Problem statement: Write exactly, with no line omitted or added, the span beginning at the line that holds "Zr 10.231 -0.216 -6.867" and ending at the last line of the records.

(Recorded data)
--------
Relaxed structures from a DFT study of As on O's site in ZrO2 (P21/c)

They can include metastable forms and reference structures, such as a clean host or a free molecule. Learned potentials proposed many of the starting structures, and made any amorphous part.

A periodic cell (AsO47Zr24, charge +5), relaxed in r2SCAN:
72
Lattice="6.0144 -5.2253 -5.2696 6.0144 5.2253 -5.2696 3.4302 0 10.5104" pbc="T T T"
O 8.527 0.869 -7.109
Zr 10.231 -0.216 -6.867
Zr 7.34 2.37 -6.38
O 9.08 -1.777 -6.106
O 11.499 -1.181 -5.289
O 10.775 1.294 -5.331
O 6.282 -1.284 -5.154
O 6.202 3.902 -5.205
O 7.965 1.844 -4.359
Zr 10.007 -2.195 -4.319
--------
Exercise output:
Zr 10.231 -0.216 -6.867
Zr 7.34 2.37 -6.38
O 9.08 -1.777 -6.106
O 11.499 -1.181 -5.289
O 10.775 1.294 -5.331
O 6.282 -1.284 -5.154
O 6.202 3.902 -5.205
O 7.965 1.844 -4.359
Zr 10.007 -2.195 -4.319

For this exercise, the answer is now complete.